START Page extract

Google Navigo

A better way to assess the risk of employee purchases.

The Challenge

Google pays out over $45B annually to its suppliers. That equates to countless transactions being made by who-knows-how-many employees. There are inherent risks to making payments - especially at that volume. To support Google's ability to get visibility into the payments their employees are making, they created a software called Navigo. Employees use this software to answer questions about their purchases. Based on their responses to the questions, the transactions are programmatically tagged as low, medium or high risk. I worked onsite at Google as a TVC (contractor). We interfaced with product and engineering teams on a daily basis, writing product requirements, designing new features, and coaching developers through the deployment of those new features. Our team also worked closely with a PhD UX Researcher to regularly perform usability testing on features we designed with end-users.

Contributions

User Experience
Creative Direction
User Testing
A/B Testing
User Flows
Concept Designs
Component Research
Visual Design
UI Library
Design System
Wireframes
Interactive Prototype
Art Direction
Developer Specs
Design Documentation

Many users were not 100% clear on what Navigo was. We designed onboarding cards and illustrations to better communicate the app's purpose and value.

END Page extract

§ Work request
According to the Google Navigo page, which three risk levels can a transaction be tagged with? Please answer in a few words.

START Data supplied

     9.669656887 -0.047170928  0.024036525     0.103478909 -0.000383644 -0.025945427
     0.029080702  9.979896781 -0.031585057     0.000520828  0.100158886 -0.012965463
     3.415248541  1.742147780 13.595375586    -0.000181740  0.000233369  0.073570172
  length of vectors
     9.669801816  9.979989132 14.125623484     0.106682693  0.100995925  0.073570767

VASP's OUTCAR for polymorph S15, relaxed in r2SCAN+D3(BJ)
  FREE ENERGIE OF THE ION-ELECTRON SYSTEM (eV)
  ---------------------------------------------------
  free  energy   TOTEN  =      -686.16097937 eV
  energy  without entropy=     -686.16097937  energy(sigma->0) =     -686.16097937
 Edisp (eV)   -4.17807
  in kB      -0.31242    -0.30541    -0.33953    -0.02020    -0.02613     0.00983
  external pressure =       -0.32 kB  Pullay stress =        0.00 kB
 VOLUME and BASIS-vectors are now :
 -----------------------------------------------------------------------------
  energy-cutoff  :      600.00
  volume of cell :     1255.69
      direct lattice vectors                 reciprocal lattice vectors
     9.556629316 -0.005191166 -0.002349419     0.104673462  0.044415637  0.040396583
    -4.724500153 11.138105525 -0.004363298     0.000055918  0.089816955  0.029001304
    -2.938556919 -3.809030244 11.802221692     0.000020858  0.000042047  0.084748573
  length of vectors
     9.556631014 12.098690649 12.745048648     0.120669658  0.094383072  0.084748586

VASP's OUTCAR for polymorph S15, relaxed in r2SCAN+D4
  FREE ENERGIE OF THE ION-ELECTRON SYSTEM (eV)
  ---------------------------------------------------
  free  energy   TOTEN  =      -684.94934756 eV
  energy  without entropy=     -684.94934756  energy(sigma->0) =     -684.94934756
  Edisp (eV):   -2.91172
  in kB      -0.50823    -0.51494    -0.41101     0.04906     0.01525     0.02846
  external pressure =       -0.48 kB  Pullay stress =        0.00 kB
 VOLUME and BASIS-vectors are now :
 -----------------------------------------------------------------------------
  energy-cutoff  :      600.00
  volume of cell :     1276.70
      direct lattice vectors                 reciprocal lattice vectors
     9.618368679 -0.004366888 -0.006519690     0.104015104  0.044183059  0.040289231
    -4.754021805 11.200726909 -0.009737338     0.000060167  0.089330607  0.028930038
    -2.963019438 -3.838698416 11.859353099     0.000057232  0.000097636  0.084367534
  length of vectors
     9.618371880 12.167871689 12.812468366     0.119977109  0.093898393  0.084367610

VASP's OUTCAR for polymorph S15, relaxed in r2SCAN+rVV10
  FREE ENERGIE OF THE ION-ELECTRON SYSTEM (eV)
  ---------------------------------------------------
  free  energy   TOTEN  =      -668.26357763 eV
  energy  without entropy=     -668.26357763  energy(sigma->0) =     -668.26357763
  in kB      -0.43548    -0.53780    -0.41775    -0.06314    -0.07234    -0.04014
  external pressure =       -0.46 kB  Pullay stress =        0.00 kB
 VOLUME and BASIS-vectors are now :
 -----------------------------------------------------------------------------
  energy-cutoff  :      600.00
  volume of cell :     1239.00
      direct lattice vectors                 reciprocal lattice vectors
     9.507605545  0.010451225 -0.003014976     0.105142670  0.044674577  0.040442791
    -4.706431649 11.082425849 -0.006327535    -0.000089966  0.090211307  0.029007074
    -2.914767754 -3.783307782 11.756956574     0.000026915  0.000060008  0.085082008
  length of vectors
     9.507611767 12.040377968 12.689969138     0.121187533  0.094760215  0.085082034

VASP's OUTCAR for polymorph S7, relaxed in r2SCAN+D3(BJ)
  FREE ENERGIE OF THE ION-ELECTRON SYSTEM (eV)
  ---------------------------------------------------
  free  energy   TOTEN  =      -686.19196641 eV
  energy  without entropy=     -686.19196641  energy(sigma->0) =     -686.19196641
 Edisp (eV)   -4.09307
  in kB      -0.03237    -0.07733    -0.05387     0.00158     0.04926     0.00080
  external pressure =       -0.05 kB  Pullay stress =        0.00 kB
 VOLUME and BASIS-vectors are now :
 -----------------------------------------------------------------------------
  energy-cutoff  :      600.00
  volume of cell :     1282.38
      direct lattice vectors                 reciprocal lattice vectors
     9.583802230 -0.011575780  0.003646611     0.104349794 -0.001635583 -0.023781001
     0.152302842  9.707788703  0.000625562     0.000129311  0.103008870 -0.012857035
     3.168347026  1.716530700 13.784484148    -0.000027611 -0.000004242  0.072552208
  length of vectors
     9.583809915  9.708983369 14.247698191     0.107037800  0.103808224  0.072552214

VASP's OUTCAR for polymorph S7, relaxed in r2SCAN+D4
  FREE ENERGIE OF THE ION-ELECTRON SYSTEM (eV)
  ---------------------------------------------------
  free  energy   TOTEN  =      -685.00600858 eV
  energy  without entropy=     -685.00600858  energy(sigma->0) =     -685.00600858
  Edisp (eV):   -2.84620
  in kB      -0.19360    -0.24237    -0.14021     0.01414    -0.03191    -0.02745
  external pressure =       -0.19 kB  Pullay stress =        0.00 kB
 VOLUME and BASIS-vectors are now :
 -----------------------------------------------------------------------------
  energy-cutoff  :      600.00
  volume of cell :     1307.21
      direct lattice vectors                 reciprocal lattice vectors
     9.643081626 -0.040122672  0.003458548     0.103704142 -0.001355286 -0.023675077
     0.124436737  9.790821965 -0.015406799     0.000429392  0.102111135 -0.012632103
     3.182539394  1.699154852 13.843236126    -0.000025431  0.000113983  0.072229300
  length of vectors
     9.643165717  9.791624820 14.305623742     0.106380896  0.102890419  0.072229395

VASP's OUTCAR for polymorph S7, relaxed in r2SCAN+rVV10
  FREE ENERGIE OF THE ION-ELECTRON SYSTEM (eV)
  ---------------------------------------------------
  free  energy   TOTEN  =      -668.26074318 eV
  energy  without entropy=     -668.26074318  energy(sigma->0) =     -668.26074318
  in kB      -0.21584    -0.38546    -0.21330     0.01742     0.06780    -0.12052
  external pressure =       -0.27 kB  Pullay stress =        0.00 kB
 VOLUME and BASIS-vectors are now :
 -----------------------------------------------------------------------------
  energy-cutoff  :      600.00
  volume of cell :     1259.72
      direct lattice vectors                 reciprocal lattice vectors
     9.537202483  0.009878259  0.014022428     0.104889076 -0.001538476 -0.023758956
     0.153148373  9.648731875  0.051317583    -0.000089199  0.103707877 -0.012390190
     3.127961515  1.639801540 13.702883241    -0.000107001 -0.000386814  0.073048057
  length of vectors
     9.537217907  9.650083663 14.150692614     0.107557302  0.104445433  0.073049159

VASP's OUTCAR for polymorph S18, relaxed in r2SCAN+D3(BJ)
  FREE ENERGIE OF THE ION-ELECTRON SYSTEM (eV)
  ---------------------------------------------------
  free  energy   TOTEN  =      -686.12066829 eV
  energy  without entropy=     -686.12066829  energy(sigma->0) =     -686.12066829
 Edisp (eV)   -4.07839
  in kB      -0.27533    -0.19264    -0.30968    -0.02711     0.00707     0.03262
  external pressure =       -0.26 kB  Pullay stress =        0.00 kB
 VOLUME and BASIS-vectors are now :
 -----------------------------------------------------------------------------
  energy-cutoff  :      600.00
  volume of cell :     1285.26
      direct lattice vectors                 reciprocal lattice vectors
     9.566557461 -0.013726668  0.006084228     0.104543381 -0.002693401 -0.025842397
     0.258225690 10.073316775 -0.005250685     0.000151328  0.099260993 -0.013997486
     3.345339375  1.875757330 13.337807945    -0.000047629  0.000040305  0.074981117
  length of vectors
     9.566569243 10.076627359 13.878288146     0.107723732  0.100243191  0.074981143

VASP's OUTCAR for polymorph S18, relaxed in r2SCAN+D4
  FREE ENERGIE OF THE ION-ELECTRON SYSTEM (eV)
  ---------------------------------------------------
  free  energy   TOTEN  =      -684.91918983 eV
  energy  without entropy=     -684.91918983  energy(sigma->0) =     -684.91918983
  Edisp (eV):   -2.82974
  in kB      -0.29245    -0.10657    -0.34141    -0.07009    -0.01642     0.03752
  external pressure =       -0.25 kB  Pullay stress =        0.00 kB
 VOLUME and BASIS-vectors are now :
 -----------------------------------------------------------------------------
  energy-cutoff  :      600.00
  volume of cell :     1302.64
      direct lattice vectors                 reciprocal lattice vectors
     9.604976109 -0.023299357  0.005838161     0.104122047 -0.002596434 -0.025739256
     0.249267460 10.128225166 -0.013327017     0.000247872  0.098709639 -0.013863536
     3.356524077  1.872049903 13.389178749    -0.000045154  0.000099383  0.074684604
  length of vectors
     9.605006143 10.131300849 13.929857584     0.107287704  0.099678744  0.074684684

VASP's OUTCAR for polymorph S25, relaxed in r2SCAN+D3(BJ)
  FREE ENERGIE OF THE ION-ELECTRON SYSTEM (eV)
  ---------------------------------------------------
  free  energy   TOTEN  =      -686.17691973 eV
  energy  without entropy=     -686.17691973  energy(sigma->0) =     -686.17691973
 Edisp (eV)   -4.13117
  in kB      -0.32429    -0.38396    -0.33473    -0.01687     0.00275     0.01428
  external pressure =       -0.35 kB  Pullay stress =        0.00 kB
 VOLUME and BASIS-vectors are now :
 -----------------------------------------------------------------------------
  energy-cutoff  :      600.00
  volume of cell :     1266.97
      direct lattice vectors                 reciprocal lattice vectors
    10.249615898 -0.003289819  0.002996370     0.097555706  0.025865092  0.058928710
    -3.173543144 11.971902187 -0.000969110     0.000014593  0.083536167  0.041799928
    -4.867085880 -5.165383628 10.324595987    -0.000028311  0.000000335  0.096842912
  length of vectors
    10.249616864 12.385387318 12.528646985     0.116870491  0.093410521  0.096842916

VASP's OUTCAR for polymorph S25, relaxed in r2SCAN+D4
  FREE ENERGIE OF THE ION-ELECTRON SYSTEM (eV)
  ---------------------------------------------------
  free  energy   TOTEN  =      -684.97045682 eV
  energy  without entropy=     -684.97045682  energy(sigma->0) =     -684.97045682
  Edisp (eV):   -2.87306
  in kB      -0.77055    -0.76573    -0.77800     0.01242    -0.00921     0.02287
  external pressure =       -0.77 kB  Pullay stress =        0.00 kB
 VOLUME and BASIS-vectors are now :
 -----------------------------------------------------------------------------
  energy-cutoff  :      600.00
  volume of cell :     1288.17
      direct lattice vectors                 reciprocal lattice vectors
    10.311507124  0.001195027  0.005463091     0.096944996  0.025694123  0.058625823
    -3.189476661 12.023617500  0.004562700    -0.000031628  0.083145504  0.041509044
    -4.905283838 -5.186122795 10.384427365    -0.000050987 -0.000050050  0.096248959
  length of vectors
    10.311508641 12.439459795 12.601349565     0.116170165  0.092931031  0.096248986

VASP's OUTCAR for polymorph S25, relaxed in r2SCAN+rVV10
  FREE ENERGIE OF THE ION-ELECTRON SYSTEM (eV)
  ---------------------------------------------------
  free  energy   TOTEN  =      -668.26447296 eV
  energy  without entropy=     -668.26447296  energy(sigma->0) =     -668.26447296
  in kB      -0.47741    -0.54405    -0.39139    -0.02310    -0.03360    -0.01055
  external pressure =       -0.47 kB  Pullay stress =        0.00 kB
 VOLUME and BASIS-vectors are now :
 -----------------------------------------------------------------------------
  energy-cutoff  :      600.00
  volume of cell :     1247.94
      direct lattice vectors                 reciprocal lattice vectors
    10.175672486  0.011471884 -0.003043883     0.098262062  0.025987326  0.059359390
    -3.162305443 11.937469694  0.008621034    -0.000081792  0.083717783  0.042088453
    -4.836618663 -5.167177839 10.268590338     0.000029196 -0.000062582  0.097366611
  length of vectors
    10.175679408 12.349228022 12.471429526     0.117704337  0.093702251  0.097366635

VASP's OUTCAR for polymorph S17, relaxed in r2SCAN+D3(BJ)
  FREE ENERGIE OF THE ION-ELECTRON SYSTEM (eV)
  ---------------------------------------------------
  free  energy   TOTEN  =      -686.15603696 eV
  energy  without entropy=     -686.15603696  energy(sigma->0) =     -686.15603696
 Edisp (eV)   -4.16792
  in kB      -0.37601    -0.35549    -0.41295    -0.00398     0.02264     0.01289
  external pressure =       -0.38 kB  Pullay stress =        0.00 kB
 VOLUME and BASIS-vectors are now :
 -----------------------------------------------------------------------------
  energy-cutoff  :      600.00
  volume of cell :     1257.18
      direct lattice vectors                 reciprocal lattice vectors
     9.506290222 -0.002167479  0.000994596     0.105198915  0.040660128  0.036910582
    -4.307472312 11.152269366 -0.008433614     0.000017551  0.089695592  0.027722794
    -2.745064886 -3.665644809 11.861732128    -0.000008808  0.000060364  0.084321335
  length of vectors
     9.506290521 11.955229017 12.715070671     0.118669494  0.093882122  0.084321357

VASP's OUTCAR for polymorph S17, relaxed in r2SCAN+D4
  FREE ENERGIE OF THE ION-ELECTRON SYSTEM (eV)
  ---------------------------------------------------
  free  energy   TOTEN  =      -684.94425532 eV
  energy  without entropy=     -684.94425532  energy(sigma->0) =     -684.94425532
  Edisp (eV):   -2.91803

END Data supplied

§ Response box
Low, medium or high risk.